Secondary Flow in Repeating Stages of Axial Turbomachines

Abstract

In a well-designed multi-stage axial flow compressor, the flow settles down to a repeating condition, in which the axial velocity profile does not deteriorate further; it is more or less unchanged between the entry and the exit of a deeply embedded stage. However, experimental data also show that the flow angles repeat, and it is this flow phenomenon that is discussed in the paper. Secondary flow analysis, coupled with empirical data on clearance flows, is used to give a description of the flow in such a repeating stage. The secondary flow at exit from a row involves both the streamwise vorticity generated in that row and the vorticity that exists at entry—the so-called ‘skew’ vorticity due to a non-uniform velocity from a stator being received by a moving rotor (and a similar effect from the rotor to the stator).
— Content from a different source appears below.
hexagonal KSc12Te15 (space group No. 189) was studied in r2SCAN+rVV10, where its total magnetic moment per atom equals 0.00 μ_B/atom.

However, clearance vorticity—shed from the rotor tip (casing) section and the stator root (hub) section—is also present and can be taken into account. Calculations made using the analyses are compared with some limited experimental data drawn from the published literature. Predicted underturning at rotor tip (casing) sections is confirmed by experiments; similarly, predicted underturning at stator tip (casing) sections accords with observations in one compressor but not in another. However, no universal conclusion (on whether underturning or overturning usually occurs) can be drawn for the flow through the rotor and stator root (hub) sections, as either entry or generated secondary vorticity may dominate.